So what we're seeing is the time to value is much faster because implementations are lower. We're also seeing their ability to expand is much easier. So in both of those areas, we're driving significant more value in the cloud because of -- their ability on time to value is much shorter.

Chris Eberle -- Nomura Instinet -- Analyst

Got it. Great. And then as we may or may not see some macro weakness out there today or in the near future, would you guys think that that would accelerate greater adoption of your services? Or does PROS seem more as a nice to have, not necessarily something that you can't live without? And are there any verticals within your customer base that you guys speak to regularly that you've seen any changes, even just from a conversational perspective?

Andres Reiner -- President and Chief Executive Officer

Well, I would tell you that in the digital era, companies are going to have to have a solution for digital selling. I think companies can't ignore the digital era. And I think if you're seeing -- a lot of our growth and momentum, I think is beyond companies think as they're equipping sales to do quotes and price. But more importantly, how are they going to power their digital selling, e-commerce and other digital channels to power their business.

So I see that as very strategic. And I think that's also led -- for the -- example -- I talked about Henkel, when in the quarter where they're adopting our control, CPQ and guidance solution and part of that is tied to their digital transformation around sales and e-commerce as well in the future. So I think that topic -- I think is mining in many organizations. And I think the strategic nature of being able to dynamically price at market-orientated prices very strategic.

We're also seeing in industries like chemicals and energy. We talked about Shell as of when -- as well that having the right algorithms to price in this market and win are very important. So I would say, in an area where there's market pressure, having the right price guidance is even more critical to win.

Chris Eberle -- Nomura Instinet -- Analyst

Great. Thanks, guys.

Andres Reiner -- President and Chief Executive Officer

Thank you.

Operator

Our next question is from Todd -- Tom Roderick with Stifel. Please proceed with your question.

Tom Roderick -- Stifel Financial Corp. -- Analyst

Hi, guys. Thanks for taking my question. So I'm going to be that guy here for a second. I just jumped over right in time from another call to here.

• **Work instructions**: In one to three sentences, explain why, according to the first paragraph of the call transcript about PROS, significantly more value is being driven in the cloud.

• **Recorded data**:
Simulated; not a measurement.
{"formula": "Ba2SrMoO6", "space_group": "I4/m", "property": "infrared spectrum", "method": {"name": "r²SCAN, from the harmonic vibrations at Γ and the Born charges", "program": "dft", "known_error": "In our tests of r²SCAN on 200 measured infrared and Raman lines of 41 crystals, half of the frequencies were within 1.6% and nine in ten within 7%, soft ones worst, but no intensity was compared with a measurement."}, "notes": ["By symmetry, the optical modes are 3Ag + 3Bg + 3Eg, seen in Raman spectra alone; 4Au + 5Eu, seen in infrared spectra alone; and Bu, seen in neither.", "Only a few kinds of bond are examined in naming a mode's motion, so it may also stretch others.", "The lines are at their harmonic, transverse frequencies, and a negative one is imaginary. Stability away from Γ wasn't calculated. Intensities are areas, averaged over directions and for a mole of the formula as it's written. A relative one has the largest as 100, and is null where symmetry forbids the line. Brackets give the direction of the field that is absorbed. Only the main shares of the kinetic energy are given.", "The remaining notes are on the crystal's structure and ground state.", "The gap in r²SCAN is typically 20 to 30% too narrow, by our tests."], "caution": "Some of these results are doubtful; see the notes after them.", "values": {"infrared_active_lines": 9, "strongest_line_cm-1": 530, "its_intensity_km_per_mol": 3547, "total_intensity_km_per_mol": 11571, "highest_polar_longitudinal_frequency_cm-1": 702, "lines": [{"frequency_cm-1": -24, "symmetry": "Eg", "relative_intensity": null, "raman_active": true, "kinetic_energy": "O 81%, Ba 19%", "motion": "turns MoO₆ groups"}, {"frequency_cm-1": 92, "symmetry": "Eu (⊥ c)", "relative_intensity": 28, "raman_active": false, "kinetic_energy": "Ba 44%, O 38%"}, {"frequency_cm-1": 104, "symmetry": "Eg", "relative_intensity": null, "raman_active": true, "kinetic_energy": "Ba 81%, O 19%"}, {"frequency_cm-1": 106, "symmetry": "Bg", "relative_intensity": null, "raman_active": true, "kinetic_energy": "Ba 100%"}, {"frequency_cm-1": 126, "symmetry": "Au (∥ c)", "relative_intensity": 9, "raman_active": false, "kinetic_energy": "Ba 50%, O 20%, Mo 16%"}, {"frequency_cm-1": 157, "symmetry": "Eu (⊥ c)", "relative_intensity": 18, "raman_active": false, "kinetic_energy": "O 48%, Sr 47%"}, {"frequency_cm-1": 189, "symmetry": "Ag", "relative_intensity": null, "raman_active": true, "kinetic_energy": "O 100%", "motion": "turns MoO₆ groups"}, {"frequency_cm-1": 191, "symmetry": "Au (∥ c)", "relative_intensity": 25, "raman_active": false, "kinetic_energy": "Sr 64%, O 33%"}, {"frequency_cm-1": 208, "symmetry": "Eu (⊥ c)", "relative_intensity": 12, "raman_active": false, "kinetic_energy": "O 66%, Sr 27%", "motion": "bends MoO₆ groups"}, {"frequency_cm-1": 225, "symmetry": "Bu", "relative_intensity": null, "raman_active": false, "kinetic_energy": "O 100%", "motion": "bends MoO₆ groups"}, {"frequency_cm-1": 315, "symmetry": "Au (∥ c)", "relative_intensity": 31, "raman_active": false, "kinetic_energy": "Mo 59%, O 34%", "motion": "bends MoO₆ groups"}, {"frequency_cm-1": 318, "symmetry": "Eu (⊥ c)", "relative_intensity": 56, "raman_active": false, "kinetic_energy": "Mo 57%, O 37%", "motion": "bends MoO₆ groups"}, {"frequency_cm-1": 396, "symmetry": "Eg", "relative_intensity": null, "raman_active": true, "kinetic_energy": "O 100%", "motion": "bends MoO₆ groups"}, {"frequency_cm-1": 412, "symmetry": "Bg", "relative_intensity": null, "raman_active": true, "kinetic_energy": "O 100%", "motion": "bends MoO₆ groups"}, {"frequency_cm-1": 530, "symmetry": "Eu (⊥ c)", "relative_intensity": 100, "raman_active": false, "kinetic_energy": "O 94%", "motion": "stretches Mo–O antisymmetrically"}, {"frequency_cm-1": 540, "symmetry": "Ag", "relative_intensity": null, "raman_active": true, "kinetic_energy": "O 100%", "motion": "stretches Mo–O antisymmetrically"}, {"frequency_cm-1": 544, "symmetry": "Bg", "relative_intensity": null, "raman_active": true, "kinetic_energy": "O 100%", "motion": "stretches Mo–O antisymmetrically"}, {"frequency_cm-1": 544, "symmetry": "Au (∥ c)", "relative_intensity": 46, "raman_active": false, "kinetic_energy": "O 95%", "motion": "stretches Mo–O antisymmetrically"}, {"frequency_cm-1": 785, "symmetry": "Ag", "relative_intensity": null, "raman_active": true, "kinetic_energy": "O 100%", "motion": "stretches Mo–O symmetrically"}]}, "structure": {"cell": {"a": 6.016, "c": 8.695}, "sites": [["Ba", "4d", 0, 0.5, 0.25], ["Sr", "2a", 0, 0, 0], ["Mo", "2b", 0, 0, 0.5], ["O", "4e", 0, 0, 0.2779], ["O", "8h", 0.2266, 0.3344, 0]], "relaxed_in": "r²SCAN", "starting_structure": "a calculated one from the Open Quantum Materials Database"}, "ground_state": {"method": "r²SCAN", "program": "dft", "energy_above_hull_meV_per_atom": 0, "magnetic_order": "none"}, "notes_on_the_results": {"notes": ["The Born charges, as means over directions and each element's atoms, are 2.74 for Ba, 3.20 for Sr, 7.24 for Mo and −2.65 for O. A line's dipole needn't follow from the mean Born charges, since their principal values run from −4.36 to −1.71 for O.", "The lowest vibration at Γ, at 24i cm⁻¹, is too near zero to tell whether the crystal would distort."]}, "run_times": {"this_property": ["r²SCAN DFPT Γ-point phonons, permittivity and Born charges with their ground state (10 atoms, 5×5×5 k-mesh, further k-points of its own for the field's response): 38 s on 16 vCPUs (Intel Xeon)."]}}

• **Solved problem**: Time to value is much faster in the cloud because implementations are lower, and the ability to expand is much easier. The transcript presents these as the two areas in which more value is being driven.